Top Five Myths About Condor


  1. Myth: Condor requires users to recompile their applications.
    Reality: Condor runs ordinary, unmodified applications.

    Condor can run users' ordinary, unmodified executables and scripts in the "vanilla" universe. These programs may rely on an existing shared file system for I/O, or Condor may optionally stage the needed data files in and out. If desired, users' may optionally re-link their applications with the Condor C library and submit them to the "standard" universe. This provides checkpointing and transparent remote I/O without any modification to the application source code. However, this step is entirely optional. (Source: Online Manual )

  2. Myth: Condor has a single point of failure.
    Reality: Condor has excellent failure isolation.

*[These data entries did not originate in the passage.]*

Computed values

Gd2S3-type Sc$_{2}$O$_{3}$ was studied in r2SCAN, where its cell volume per atom equals 10.3 A^3/atom. Experimentally, Sc2O3 (Ia-3) has a volume of 11.92 Å³/atom (diffraction).
Cu$_{3}$BSe$_{4}$ (space group I-42m) was studied in r2SCAN, where its cell volume per atom equals 18.5 A^3/atom.
Within r2SCAN, Cd$_{2}$Au (space group P6$_{3}$/mmc) is found to have a cell volume per atom of 19.7 A^3/atom.
Within r2SCAN, Zr$_{4}$ScN$_{4}$ (space group C2/m) is found to have a cell volume per atom of 13.3 A^3/atom.
Within r²SCAN+rVV10, Sn$_{2}$CdBeSb$_{4}$ (space group I-42m) is found to have a cell volume per atom of 30.8 A^3/atom.
In$_{2}$Ag$_{2}$TeSe$_{3}$ (space group C2) was studied in r²SCAN+rVV10, where its cell volume per atom equals 29.0 A^3/atom.
Aurivillius-phase Ti$_{5}$Bi$_{4}$Sr$_{2}$O$_{18}$ (space group Aea2) was studied in r²SCAN+rVV10, where its cell volume per atom equals 12.4 A^3/atom.
Within r²SCAN+U+rVV10, ilmenite-type VCuO$_{3}$ (space group R-3) is found to have a cell volume per atom of 10.0 A^3/atom.
BiSc$_{2}$As (space group P6$_{3}$/mmc) was studied in r²SCAN+rVV10, where its cell volume per atom equals 23.5 A^3/atom.
CaBi2Te4 (space group R-3m) was studied in vdW-DF-cx, where its cell volume per atom equals 33.5 A^3/atom.
Within r2SCAN, NiPuC$_{2}$ (space group Amm2) is found to have a cell volume per atom of 12.7 A^3/atom.
TcNiDy$_{2}$O$_{6}$ (space group P2$_{1}$/c) was studied in r²SCAN+U, where its cell volume per atom equals 11.4 A^3/atom.
Within r2SCAN, AlCo$_{2}$Fe$_{2}$ (space group R-3m) is found to have a cell volume per atom of 11.6 A^3/atom.
Within r²SCAN+U+rVV10, Co$_{4}$Cu$_{3}$BiO$_{12}$ (space group Im-3) is found to have a cell volume per atom of 9.1 A^3/atom.
Al$_{3}$Fe$_{8}$ (space group R-3m) was studied in r2SCAN, where its cell volume per atom equals 12.1 A^3/atom.
Within r²SCAN+rVV10, wurtzite MgTe (space group P6$_{3}$mc) is found to have a cell volume per atom of 33.5 A^3/atom. Experiment gives MgTe (P63mc) a volume of 33.00 Å³/atom (diffraction).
DFT results

| Compound | Space group | System | Theory | Remark | Result |
|---|---|---|---|---|---|
| Be1 Co2 Ti1 | Fm-3m | (110) in-plane biaxial strain of +0.75% | DFT (PBEsol) | - | mean Fermi velocity 3.284 10⁵ m/s; energy relative to the unstrained cell 1.267 meV/atom; mean in-plane stress, positive in tension 2.867 GPa |
| Cu1 Ta1 | Cmcm | - | DFT (PBE) | doubtful | mean Fermi velocity 3.415 10⁵ m/s |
First-principles data

Formula; Space group; Case; Theory; Remark; Result; experiment
V8Au; I4/mmm; -2% biaxial strain in the (001) plane; HSE06 hybrid DFT; -; calculated energy band gap 0.00 eV; -
PbZnS2; Pmn21; -; rVV10; doubtful: the gap is so narrow that the bands may be inverted; hole effective mass (harmonic mean over directions) 0.375 m0; -
CuZn2Ga; P4/mmm; -; WC; -; E_form -0.01 eV per atom; -
In2Al2PSb3; Pmm2; -; r2SCAN meta-GGA; -; atomic volume 29.6 Å³ per atom; -
B2 barium telluride; -; (001) in-plane biaxial strain of -1%; vdW-DF-cx; -; atomic volume 36.4 Å³ per atom; unstrained BaTe (Fm-3m): volume = 42.62 Å³/atom (diffraction)
tetragonal MnCs2F2Cl4; I4/mmm; -; WC; -; maximum spin magnetic moment on a single atom 2.749 μ_B; -
trigonal InCaP; P3m1; -; HSE06 hybrid DFT; -; calculated energy band gap 0.86 eV; -
rhombohedral Al3InMg2O8; R-3m; -; DFT (PBEsol); -; "lowest optical phonon frequency at Γ (imaginary shown as negative) 143.7 cm-1; ⟨ε_∞⟩ 3.388; orientation-averaged phonon thermal conductivity at 300 K 21.04 W/m·K; lattice thermal conductivity perpendicular to the c axis at 300 K 18.27 W/m·K; lattice thermal conductivity κ_L along c at 300 K 26.58 W/m·K; isotopically pure lattice thermal conductivity κ_pure at 300 K, averaged over x, y and z 21.21 W/m·K"; -
ZnSiP2; Pna21; -; vdW-DF2; -; calculated smallest direct gap 1.697 eV; ZnSiP2 (I-42d): smallest direct gap = 2.96 eV (300 K, electroreflectance)
monoclinic ZnHg2MgTe3S; Cm; -; r2SCAN meta-GGA; -; atomic volume 30.5 Å³ per atom; -
brannerite-type CuV2O6; C2/m; -; DFT (PBEsol); -; E_form -1.94 eV per atom; -
orthorhombic InSc2Li; Cmcm; -; r2SCAN meta-GGA; -; density of electronic states g(E) within roughly 0.2 eV on either side of the Fermi level 0.862 states/eV per atom; -
orthorhombic GeSi5; Imm2; -; DFT (PBEsol); -; "lowest optical phonon frequency at Γ (imaginary shown as negative) 112.0 cm-1; orientation-averaged phonon thermal conductivity at 300 K 52.41 W/m·K; isotopically pure lattice thermal conductivity κ_pure at 300 K, averaged over x, y and z 57.08 W/m·K"; -
A15 SnZr3; Pm-3n; -; HSE06 hybrid DFT; -; "density of electronic states g(E) within roughly 0.4 eV on either side of the Fermi level 1.057 states/eV per atom; highest phonon frequency at q = 0 for the cell used in the calculation 244.2 cm-1"; -
InAlAsBi; Pmmn; -; DFT (PBEsol); -; "G_VRH 23.46 GPa; isotropic Young's modulus in the Voigt–Reuss–Hill (VRH) scheme 62.46 GPa; ν_H 0.331; aggregate compressional wave velocity V_P 3.545 km s⁻¹; speed of sound (shear waves, polycrystal) 1.781 km s⁻¹; θ_D from elastic constants 206.5 K"; -
rhombohedral Ga4In3P4As3; R3m; -; PET-MAD-S 1.6 (machine-learned potential); without LO-TO splitting; highest phonon wavenumber at q = 0 (without LO–TO splitting) 366 cm-1; -
rhombohedral cadmium metastannate; R3c; -; MACE-MPA-0 (machine-learned potential); -; atomic volume 12.8 Å³ per atom; -
rhombohedral CuRb5Sb2; R-3m; -; GW (G0W0@PBE); -; calculated energy band gap 1.36 eV; -
rhombohedral IrBaBr6; R-3m; -; DFT-LDA; without LO-TO splitting; highest phonon wavenumber at q = 0 (without LO–TO splitting) 243 cm-1; -
tetragonal Al5MoTi2; I4/mmm; -; DFT-LDA; -; E_form -0.32 eV per atom; -
tetragonal Sn4Se5; I4/m; -; DFT (PBEsol); -; "density of electronic states g(E) within roughly 0.2 eV on either side of the Fermi level 0.500 states/eV per atom; G_VRH 17.26 GPa; isotropic Young's modulus in the Voigt–Reuss–Hill (VRH) scheme 46.00 GPa; C11 82.67 GPa; C12 26.64 GPa; C13 24.66 GPa"; -
triclinic AuPbSnI7; P1; -; r2SCAN meta-GGA; -; "highest phonon frequency at q = 0 for the cell used in the calculation 185.9 cm-1; energy relative to the composition-weighted average of Pb2AuI7 and Sn2AuI7 in their P-1 forms -0.434 meV per atom"; -
tetragonal Ti2BaNaO6; P4/mmm; -; SevenNet-0 (machine-learned potential); -; E_form -2.69 eV per atom; -
tetragonal AlAg8; I4/mmm; -; r2SCAN meta-GGA; -; atomic volume 17.0 Å³ per atom; -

    The failure of a single component in a Condor system only affects other processes that deal directly with it. For example, the failure of an execution machine will only cause jobs running on that machine to roll back and execute elsewhere. The failure of a submission machine will cause jobs submitted by that machine to roll back and execute elsewhere after it reboots. The failure of a central manager will temporarily prevent new jobs from starting, but no running jobs will be affected. (Source: Online FAQ )

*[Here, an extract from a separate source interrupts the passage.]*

DFT results

As5 Cr3 Eu1 Ti1 in P63/mmc, no. 194 by r²SCAN => volume 18.6 Å³ per atom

  3. Myth: Condor is only good at "cycle stealing."
    Reality: Condor can effectively manage many kinds of distributed systems.

    Condor was originally designed for harnessing the unused cycles of desktop workstations, sometimes known as "cycle stealing." However, the same system design that works for cycle stealing is also effective for managing uniform clusters, multiprocessor machines, and wide-area distributed systems. The Condor pool at UW-Madison manages workstations, several clusters, and several multiprocessors all in one system. A national-scale Condor pool in Italy harnesses autonomous workstations spread throughout ten cities. The key observation is that all are susceptible to failures, to a greater or lesser degree. Condor's original attention to failures for "cycle stealing" makes it a uniquely robust system for many environments. (Source: "Condor and The Grid" in "Grid Computing" by Berman, et al.)

  4. Myth: Condor only runs sequential jobs.
    Reality: Condor has extensive support for parallel programming environments.

    Condor provides explicit support for the MPI, PVM, and Master-Worker programming environments. Users may write standard applications to these interfaces and execute them on Condor-managed machines. Of course, MPI and PVM jobs expect a highly reliable environment, so such users should instruct Condor to harness reliable machines for these jobs. Applications written to the Master-Worker interface are naturally more fault tolerant and are better able to harness unreliable machines such as personal workstations. (Sources: Online Manual and Research Publications )

  5. Myth: Condor doesn't do "grid" computing.
    Reality: Condor is involved in many forms of distributed computing, including the "grid."

    There seems to be little agreement over exactly what the term "grid" means. However, we can describe Condor using more concrete terms:

    Condor is a reliable, scalable, and proven distributed system, with many years of operating experience. It manages a computing system with multiple owners, multiple users, and no centralized administrative structure. It deals gracefully with failures and delivers a large number of computing cycles on the time scale of months to years.

    Condor systems can become part of a "grid" in several ways. Multiple independent Condor pools may be allied together through a technique known as "flocking." Condor users may harness remote non-Condor resources via Condor-G, a fault-tolerant agent for "grid" computing.